Gross domestic product grew 0.3 per cent month on month in November, following a 0.3 per cent contraction the previous month, according to data published by the Office for National Statistics on Friday. That was stronger than the 0.2 per cent expansion forecast by economists polled by Reuters.
Services output grew 0.4 per cent and was the main contributor to the monthly growth. Production output grew 0.3 per cent, while the construction sector fell 0.2 per cent.
Commenting on the GDP figures for the three months to November, ONS chief economist Grant Fitzner said: “GDP bounced back in the month of November . . . led by services with retail, car leasing and computer games companies all having a buoyant month.”
“The longer-term picture remains one of an economy that has shown little growth over the last year,” he added.
The UK economy marginally contracted in the three months to September, and November’s data raise hopes it will avoid shrinking in the final quarter of 2023. Some economists define two consecutive quarters of economic contraction as a technical recession.

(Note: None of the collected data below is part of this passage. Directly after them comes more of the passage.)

Approximate values from a learned model for real and hypothetical materials (not calculations).

Within ML-r2SCAN+rVV10 shifted to the HSE06 gap, monoclinic PuTl2AsS4 (P2/m) is found to have a birefringence Δn at long wavelengths of 0.136.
ML estimates for known or invented materials (not simulated directly):

According to ML-r2SCAN, a neutral B vacancy (VB) in Fe$_2$AlB$_2$ (space group #141) (B-rich) has a defect formation energy of 0.8 eV.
Estimates, from a fitted model

Columns: ML-estimated fundamental band gap [electron volts]; ML-estimated volume per atom [Å³ per atom]; ML-estimated Debye temperature θ_D [K]
Rb4Ca3Hf2Se7S2 = 2.55 29.5 201
InAs0.88P0.12 = 0.46 27.6 248
As0.1P0.9 = 0.39 19.95 303
trigonal Cs3Sb0.21Bi1.79Cl9 (#150) = 3.01 33.6 140
Zn2.85GaCo0.15AgO5 = 2.71 12.32 360
Cu2GeS2.8Se0.2 = 1.56 18.78 320
I3CSCl = 2.24 33.0 116
GdErH6 = 2.44 9.80 401
CaGdO3 = 4.52 14.40 401
orthorhombic Nd2SiS5 (#55) = 2.63 21.7 307
K2Y2Ti3O10 = 3.37 12.63 545
As(NH3)3F5 = 6.34 9.06 297
La4InSbO9 = 3.72 16.18 348
Si0.06Ti1.94Cu9B6O22 = 2.54 10.61 482
tetragonal LiMgPS4 (#82) = 3.52 21.0 320
Ho4Ti(SO)4 = 0.99 17.08 328
Rb2OsF6 = 2.11 16.54 202
Li2Ga2SiSe6 = 3.11 23.4 245
monoclinic CoC4I2O2 (#15) = 2.77 22.9 166
Ni2GdInSe4.5S0.5 = 0.86 21.3 231
K6SeI4 = 3.61 42.1 144
Co0.4Ga1.6O3 = 3.39 10.37 560
Sr2BP2AuCl4 = 2.32 24.1 208
I3La2N = 3.36 33.8 144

Estimates, from a fitted model

# ML-estimated band gap [eV]; ML-estimated θ_D [K]
CuMgSbSe₃ = 1.15 227
Rb₂AsH₄.₂₅F₀.₇₅O₆ = 5.39 267
Zr₂SBr₂Cl₈ = 2.80 156
MgGeAs2 = 1.49 296
Cd3Ga2S6 = 2.87 234
Tl₅Hg₂I₄BrCl₄ = 2.60 100
Cs₀.₄Ba₀.₆HgSbSe₃ = 1.69 139
Lu2O2(CN2) [P-3m1] = 4.86 294
Os0.7Ru0.3AsS [P21/c] = 1.13 433
Ge₁₇Mg₁₂B₈O₅₈ = 5.60 583
La₅Pd₁.₈₈Cu₀.₁₂O₁₂ [C2/m, #12] = 1.57 355
K₄Al₆P₄PtSe₂₂ = 2.10 184
SnS0.3O1.7 [P42/mnm] = 2.95 453
K₈C₁₆Br₂S₂O₂ [P2₁/c, #14] = 3.19 229
Na₃PrV₂O₈ = 3.45 383
Nd₀.₂Er₀.₈Zn₃P₃ = 0.71 349
CuLuTe2 = 0.92 186
CaPrAgS₃ = 2.52 278
BaNbN₂O = 1.87 347
CaLa₂O₀.₂S₃.₈ = 2.83 290
Zn6CrPbBr2O9 = 2.55 296
CdAs0.8P3.2 = 0.97 287
Fe₁.₈Co₁.₂Sn₂S₂ = 0.16 343
ZnFe₁.₁Ga₀.₉O₄ = 2.28 558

The room-temperature ML-estimated elastic constant C44 of Mn$_{0.98}$Mg$_{0.02}$TeO$_{3}$ comes to 27.1 GPa. The room-temperature ML-estimated elastic constant C44 of Cr0.39Ru0.61 comes to 137 GPa.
ML estimates for possibly hypothetical materials (not first-principles results):

Crystal, Method, Remark, Work of separation [J/m²]
Re(0001) on a LaGaO3(120) substrate, ML-r²SCAN+rVV10, this method failed a lab check, 1.68
Cu3Au(111) on a ReO3(110) substrate, ML-r²SCAN+rVV10, this method failed a lab check, 0.79
Ga(010) on a TiB(210) substrate, ML-r²SCAN+rVV10, this method failed a lab check, 2.79
Rh(111) on a tetragonal zirconia-structured ZrO2(101) substrate, ML-r²SCAN+rVV10, this method failed a lab check, 1.52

{"compound": "Fm3̄m NaBr(100)/P4̄m2 AlGaAs₂(100) [zincblende (110)]", "method": "ML-r2SCAN+rVV10 with HSE06 band edges", "valence band offset of NaBr with respect to AlGaAs₂ [eV]": -2.8}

ML-r2SCAN+rVV10 with HSE06 band edges predicts that ZnS(110) (F-43m) contacted by W(100) (Pm-3n) (remark: this method failed a lab check) has an n-type SBH of 1.1 eV.
ML-r2SCAN+rVV10 with HSE06 band edges gives Mg2Sn(110) (Fm-3m) contacted by TaTe4(100) (P4/mcc) (remark: this method failed a lab check) an n-type SBH of 0.2 eV.
ML-r2SCAN+rVV10 with HSE06 band edges gives P-62m TaN(11-20) on P4/nmm Ba2OTe(001) (remark: this method failed a lab check) an n-type SBH of 2.2 eV.
ML-r2SCAN+rVV10 with HSE06 band edges predicts that RbMgP(001) (P4/nmm) contacted by YGe(001) (Cmcm) (remark: this method failed a lab check) has an n-type SBH of 1.1 eV.
ML-r2SCAN+rVV10 with HSE06 band edges predicts that Pb2OClF(010) (Cmme) contacted by Sr(10-10) (P6_3/mmc) (remark: this method failed a lab check) has an n-type SBH of 0.2 eV.
ML-r2SCAN+rVV10 with HSE06 band edges gives CsPbBr3(100) (Pm-3m) contacted by TiN(100) (Fm-3m) (remark: this method failed a lab check) an n-type SBH of -0.5 eV.
ML-r2SCAN+rVV10 with HSE06 band edges gives HfO2(11-1) (P2_1/c) contacted by NiGe(001) (Pnma) (remark: this method failed a lab check) an n-type SBH of 1.7 eV.
ML-r2SCAN+rVV10 with HSE06 band edges predicts that ZnCO3(10-14) (R-3c) contacted by Pd2Si(10-10) (P-62m) (remark: this method failed a lab check) has an n-type SBH of 2.4 eV.
ML-r2SCAN+rVV10 with HSE06 band edges gives HfO2(001) (P4_2/nmc) contacted by CoSi2(110) (Fm-3m) (remark: this method failed a lab check) an n-type SBH of 1.7 eV.
ML-r2SCAN+rVV10 with HSE06 band edges gives Fm-3m Al(110) on P63/mmc LiNbO2(0001) (remark: this method failed a lab check) an n-type SBH of 2.1 eV.
ML-r2SCAN+rVV10 with HSE06 band edges predicts that NaBr(100) (Fm-3m) contacted by Pt(111) (Fm-3m) (remark: this method failed a lab check) has an n-type SBH of 2.6 eV.
ML-r2SCAN+rVV10 with HSE06 band edges gives Fm-3m TiN(100) on Pa-3 ZnS2(100) (remark: this method failed a lab check) an n-type SBH of 0.9 eV.
ML-r2SCAN+rVV10 with HSE06 band edges gives I4/mmm Y2BiO2(101) on P-3m1 SrZn2As2(0001) (remark: this method failed a lab check) an n-type SBH of 0.6 eV.
ML-r2SCAN+rVV10 with HSE06 band edges predicts that Cmcm TiSi2(001) on F-43m BeS(110) (remark: this method failed a lab check) has an n-type SBH of 1.5 eV.
ML-r2SCAN+rVV10 with HSE06 band edges gives Ga2O3(100) (C2/m) contacted by Ti3AlN(110) (Pm-3m) (remark: this method failed a lab check) an n-type SBH of 0.0 eV.
ML-r2SCAN+rVV10 with HSE06 band edges gives SrMg2As2(0001) (P-3m1) contacted by Rh(110) (Fm-3m) (remark: this method failed a lab check) an n-type SBH of 0.7 eV.
ML-r2SCAN+rVV10 with HSE06 band edges predicts that GdAlO3(100) (Pnma) contacted by WN(10-10) (P-6m2) (remark: this method failed a lab check; 4f levels left out) has an n-type SBH of 2.9 eV.
ML-r2SCAN+rVV10 with HSE06 band edges gives HfO2(110) (Fm-3m) contacted by RuO2(110) (P4_2/mnm) (remark: this method failed a lab check) an n-type SBH of 3.3 eV.
ML-r2SCAN+rVV10 with HSE06 band edges gives P4/mmm MnIr(110) on R-3m KNdTe2(0001) (remark: this method failed a lab check; 4f levels left out) an n-type SBH of 1.7 eV.
ML-r2SCAN+rVV10 with HSE06 band edges gives HgCdSe2(112) (P-4m2) [zincblende (110)] contacted by Ti2AlC(0001) (P6_3/mmc) (remark: this method failed a lab check) an n-type SBH of -0.7 eV.
ML-r2SCAN+rVV10 with HSE06 band edges predicts that YOF(0001) (R-3m) contacted by NiGe(001) (Pnma) (remark: this method failed a lab check) has an n-type SBH of 2.9 eV.
ML-r2SCAN+rVV10 with HSE06 band edges predicts that Pmmn Cu3Sn(100) on P4/nmm Ba2OTe(001) (remark: this method failed a lab check) has an n-type SBH of 0.9 eV.
ML-r2SCAN+rVV10 with HSE06 band edges gives Pnma PtSi(011) on Fm-3m GeTe(100) (remark: this method failed a lab check) an n-type SBH of 0.4 eV.
ML-r2SCAN+rVV10 with HSE06 band edges predicts that MgF2(100) (P4_2/mnm) contacted by ZrC(100) (Fm-3m), coincidence cell 2 (remark: this method failed a lab check) has an n-type SBH of 2.3 eV.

Al0.0625Ga0.9375As0.4375Sb0.5625/AlxGa1−xSb (x = 0.25) on InP0.75Sb0.25(001) was studied in ML-HSE06 with spin–orbit coupling (remark: this method failed a lab check), where its conduction-band edge of Al0.25Ga0.75Sb above that of Al0.0625Ga0.9375As0.4375Sb0.5625 equals 0.6 eV. ScCu2Ga/diamond(111) was studied in ML-r²SCAN with HSE06 band edges (remark: this method failed a lab check), where its Schottky barrier height for electrons equals 4.1 eV. amorphous La38Sc37S25 oxynitride with 30% N was studied in ML-r²SCAN (remark: a learned potential made the glass), where its predicted bandgap energy with band tails included equals 2.9 eV. Y5Fe9Ni3Te2Pd2 (Cmce) was studied in ML-r²SCAN, where its predicted energy gap equals 0.0 eV.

ML estimates for known or invented materials:

ML-r2SCAN+rVV10 with HSE06 band edges gives the hydrogen interstitial (Hᵢ) in RbI₃ in Pnma, #62 (remark: further charges may be stable) a transition level ε(1+/0) measured from the VBM of 1.11 eV.

ML-DFT-r2SCAN gives CuV3O9 in P212121 an electron effective mass of 5.2 m0.

ML-r2SCAN+rVV10 predicts that P63/mmc Re(10-10) on I41/amd ScPO4(110) (remark: this method failed a lab check) has a work per unit area to separate the interface into two free surfaces of 1.15 J m⁻².

ML-DFT-r2SCAN predicts that SrAuInO₄ in P2₁2₁2₁, #19 has a ΔEf of -1.65 eV per atom.

ML-r2SCAN with HSE06 band edges gives ScIr₂ on top of AlAs (110) (remark: this method failed a lab check) an Ec − EF at the interface of 0.67 eV.

ML-DFT-r2SCAN gives YBiGaSbO₇ in Ima2, #46 an ε∞ (r2SCAN) of 4.68.

ML-r2SCAN+rVV10 gives the YF₃ (010) (β-YF3 type)–NiAl (110) interface (remark: this method failed a lab check) a reversible work per unit area to separate the interface into two free surfaces of 0.35 J m⁻².

ML-r2SCAN+rVV10 gives amorphous P–C–N (41 at.% P, 17 at.% C and 42 at.% N, mass density 3.114 g cm⁻³) (remark: a learned potential made the glass) a ΔE_form of -0.41 eV per atom.

ML-DFT-r2SCAN gives TmTi₂InO₇ (1 0 0) in P2₁/m, #11 (from the bulk band edges) (remark: 4f levels left out) an ionization energy of 7.03 eV.

ML-r2SCAN+rVV10 predicts that BaSrCu₂S₃ in P2₁2₁2₁, #19 has a bulk modulus of 56 GPa.

ML-r2SCAN+rVV10 predicts that Pd(001) on MoSi2(101) (molybdenum disilicide structure) (remark: this method failed a lab check) has a reversible work per unit area to separate the interface into two free surfaces of 4.47 J m⁻².

ML-DFT-r2SCAN predicts that Sr₂ZrF₈ in I-42m, #121 has an effective mass (holes) of 10.8 m0.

Within an ML model of a learned potential, glassy Ga28Ge9Te27Se36 is found to have a density of 4.84 g/cm³.
glassy Ga22Ge44Se34 was studied in an ML model of a learned potential, where its density equals 4.77 g/cm³.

Q: What does ML-HSE06 give for Ti substituting for Ca in NaBa3CaSiS4 (I-4) (remark: further charges may be stable)?
A: The (+1/0) level relative to the valence band maximum is 1.19 eV.

Task: estimate the ML-r2SCAN result for Mg2Rh3In (Cmmm).
Answer: ωp 5.90 eV

Q: What does ML-HSE06 with spin-orbit coupling where it matters, over all directions give for bismuth aluminum oxide (BiAlO4) (Cmmm)?
A: The average electron effective mass is 0.244 m_0.

Q: What does ML-r2SCAN give for barium uranium vanadium sulfide (Ba2UVS6) (Fm-3m)?
A: The incompressibility is 69 GPa.

Task: estimate the ML-r2SCAN result for the (0001) facet of zirconium nitride (Zr7N) (P6_3/mmc).
Answer: WF 4.21 eV

Q: What does ML-r2SCAN give for the (101) surface of Be2Cr3IrS8 (Pnma)?
A: The adsorption energy E_ads of S at the r2SCAN level is -0.67 eV.

Task: estimate the ML-r²SCAN+rVV10 with HSE06 band edges result for the Ga(010)–1L-phosphorene interface (remark: this method failed a lab check).
Answer: n-type barrier height 0.56 eV

Q: What does ML-DD-RSH-CAM give for a vacant As site in barium indium arsenide (Ba3In3As5) (R-3c) (remark: further charges may be stable)?
A: The (+1/0) level relative to the valence band maximum is 0.98 eV.

Q: What does ML-r²SCAN with HSE06 band edges give for Al on Zn's site in ZnGeN2 (Pna21) (remark: further charges may be stable)?
A: The (+1/0) level relative to the valence band maximum is 3.27 eV.

Q: What does ML-r²SCAN+rVV10 give for Mn3Ir3Pb4S8O8 (C2/m) (remark: without LO-TO splitting)?
A: The highest Γ-point phonon frequency is 667 cm⁻¹.

Task: estimate the ML-r2SCAN result for Sr(SbCl6)Cl (P-1) (absolute temperature 300 K).
Answer: isotope-pure lattice thermal conductivity (LTC) 0.46 W/m·K

Q: What does ML-r²SCAN+rVV10 give for B8C4Se9S3 (R3m)?
A: The modulus of rigidity is 44.0 GPa.

Task: estimate the ML model of the study of adsorption in HSE06+D4 (starting from r²SCAN's structures) result for a (11-2)-oriented intermetallic Sc5Mo surface (Cm).
Answer: E_ads(H) from HSE06+D4 -1.40 eV

Task: estimate the ML-r2SCAN result for a (015)-oriented intermetallic Sc6Fe2Cd surface (Immm).
Answer: WF 3.33 eV

Task: estimate the ML-HSE06, on the structure from r²SCAN+U result for V3AsO6 (R3).
Answer: electronic contribution to the dielectric constant 6.81

Task: estimate the ML-r2SCAN result for titanium germanide (TiGe) (Pnma).
Answer: mean linear CTE at 300 K 10.0 ×10⁻⁶ K⁻¹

| Formula | Theory | Remark | n(633 nm) |
|---|---|---|---|
| glassy GeO2–Sc2O3–SiO2 (62 mol% GeO2, 17 mol% Sc2O3, 21.1 mol% SiO2) | ML-r²SCAN with HSE06's shift | a learned potential made the glass; this method failed a lab check | 1.757 |
| glassy CaO–Al2O3–In2O3 (63 mol% CaO, 23.3 mol% Al2O3, 13.7 mol% In2O3) | ML-r²SCAN with HSE06's shift | a learned potential made the glass; this method failed a lab check | 1.810 |
| glassy In2O3–SiO2–ZnO (25 mol% In2O3, 41.2 mol% SiO2, 33.8 mol% ZnO) | ML-r²SCAN with HSE06's shift | a learned potential made the glass; this method failed a lab check | 1.846 |
| amorphous Zr67La33 oxynitride with 16% N | ML-r²SCAN with HSE06's shift | a learned potential made the glass; this method failed a lab check | 2.256 |
| glassy In2O3–HfO2–WO3 (53.8 mol% In2O3, 29.2 mol% HfO2, 16.9 mol% WO3) | ML-r²SCAN with HSE06's shift | a learned potential made the glass; this method failed a lab check | 2.091 |
| amorphous Si54C39Mo7 at 2.484 g/cm³ | ML-r²SCAN with HSE06's shift | a learned potential made the glass; this method failed a lab check | 3.09 |
| glassy Ta2O5–SiO2–HfO2–TiO2 (50.4 mol% Ta2O5, 21.1 mol% SiO2, 18 mol% HfO2, 10.5 mol% TiO2) | ML-r²SCAN with HSE06's shift | a learned potential made the glass; this method failed a lab check | 2.021 |
| glassy In2O3–SnO2–B2O3 (40.8 mol% In2O3, 40 mol% SnO2, 19.2 mol% B2O3) | ML-r²SCAN with HSE06's shift | a learned potential made the glass; this method failed a lab check | 1.982 |
| glassy Ta2O5–HfO2–Sc2O3 (53.7 mol% Ta2O5, 37.4 mol% HfO2, 8.9 mol% Sc2O3) | ML-r²SCAN with HSE06's shift | a learned potential made the glass; this method failed a lab check | 2.099 |
| glassy HfO2–Al2O3–ZrO2 (43.4 mol% HfO2, 20.5 mol% Al2O3, 36.1 mol% ZrO2) | ML-r²SCAN with HSE06's shift | a learned potential made the glass; this method failed a lab check | 2.012 |
| amorphous B61Si26Pd13 oxide | ML-r²SCAN with HSE06's shift | a learned potential made the glass; this method failed a lab check | 1.565 |
| amorphous Al74Bi26 oxide | ML-r²SCAN with HSE06's shift | a learned potential made the glass; this method failed a lab check | 1.931 |
| amorphous Al88Fe12 oxide | ML-r²SCAN with HSE06's shift | a learned potential made the glass; this method failed a lab check | 1.735 |
| glassy HfO2–ZrO2–Ta2O5 (75.4 mol% HfO2, 19.9 mol% ZrO2, 4.7 mol% Ta2O5) | ML-r²SCAN with HSE06's shift | a learned potential made the glass; this method failed a lab check | 2.125 |
| glassy Al2O3–CaO–Ta2O5 (31.9 mol% Al2O3, 51.9 mol% CaO, 16.3 mol% Ta2O5) | ML-r²SCAN with HSE06's shift | a learned potential made the glass; this method failed a lab check | 1.804 |
| glassy SnO2–Al2O3 (78.8 mol% SnO2, 21.2 mol% Al2O3) | ML-r²SCAN with HSE06's shift | a learned potential made the glass; this method failed a lab check | 1.958 |
| amorphous Mg66Y34 oxide | ML-r²SCAN with HSE06's shift | a learned potential made the glass; this method failed a lab check | 1.840 |
| glassy GeO2–Ga2O3–Al2O3 (76.5 mol% GeO2, 14.8 mol% Ga2O3, 8.6 mol% Al2O3) | ML-r²SCAN with HSE06's shift | a learned potential made the glass; this method failed a lab check | 1.724 |
| amorphous Bi67Ta33 oxide | ML-r²SCAN with HSE06's shift | a learned potential made the glass; this method failed a lab check | 2.305 |
| glassy Si0.6Bi0.4O1.1N0.47 | ML-r²SCAN with HSE06's shift | a learned potential made the glass; this method failed a lab check | 2.043 |
| amorphous Al60Hf40 oxide | ML-r²SCAN with HSE06's shift | a learned potential made the glass; this method failed a lab check | 1.871 |
| amorphous Mg81Hf19 oxide | ML-r²SCAN with HSE06's shift | a learned potential made the glass; this method failed a lab check | 1.799 |
| amorphous Al56Zr36Si8 oxynitride with 50% N | ML-r²SCAN with HSE06's shift | a learned potential made the glass; this method failed a lab check | 2.185 |
| amorphous Si72Cu14Ti14 oxide | ML-r²SCAN with HSE06's shift | a learned potential made the glass; this method failed a lab check | 1.612 |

{"formula": "amorphous Ge38Zr27Al23Hf12 oxide", "xc": "ML-r2SCAN+rVV10", "remark": "a learned potential made the glass", "modulus of elasticity [GPa]": 110}
{"formula": "a-Sn0.17As0.42Sb0.05Se0.36", "xc": "ML-r2SCAN+rVV10", "remark": "a learned potential made the glass", "modulus of elasticity [GPa]": 25.0}
{"formula": "amorphous Si73Bi21Ca6 oxynitride with 45% N", "xc": "ML-r2SCAN+rVV10", "remark": "a learned potential made the glass", "modulus of elasticity [GPa]": 111}
{"formula": "a-As0.19Sb0.11Se0.7", "xc": "ML-r2SCAN+rVV10", "remark": "a learned potential made the glass", "modulus of elasticity [GPa]": 15.5}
# Learned estimates of DFT results (not first-principles results)

With ML-r²SCAN, we obtain for Nb3Ir in contact with Si(100), with segregated Te an interface energy of 0.73 J m-2.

Estimates, from a fitted model

Columns: ML-estimated thermal conductivity [W/(m K)]; ML-estimated volume per atom [Å³]
CuCr$_{0.7}$Sn$_{1.3}$S$_4$ = 1.16 19.4
Hf7P6SO32 = 4.14 13.3
SiBiO$_3$ = 2.37 14.4
K$_2$EuSn$_3$Se$_5$ = 0.61 30
K$_4$Zn$_2$SiAs$_4$ = 1.22 27
Co$_2$Ge$_{0.83}$Si$_{0.17}$ [Fm-3m, no. 225] = 8.7 11.6
MnSbS3 = 1.47 22
Yb0.25Lu0.75F3 [R-3] = 2.51 13.2
Ba$_6$NdAlBi$_6$O$_{18}$ = 0.88 17.8
CsAg$_2$H$_3$ [Pnma, no. 62] = 1.22 18.9
CaKSb = 2.26 37
Sr2GeH2O5 = 2.62 13.1
NaF0.9Cl0.1 = 7.5 13.9
Ti$_{0.99}$P$_{0.01}$O$_2$ = 7.2 10.7
Pb$_{0.8}$Ba$_{0.2}$F$_2$ = 0.80 17.4
ErCoSb [F-43m, no. 216] = 2.64 20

The economy largely stagnated through last year, reflecting the impact of high prices and borrowing costs on household finances and business activity. In November output was only 0.2 per cent up from the same month in 2022.
Jeremy Hunt, the chancellor, said: “While growth in November is welcome news, it will be slower as we bring inflation back to its 2 per cent target. But we have seen that advanced economies with lower taxes have grown more rapidly, so our tax cuts for businesses and workers put the UK in a strong position for growth into the future.”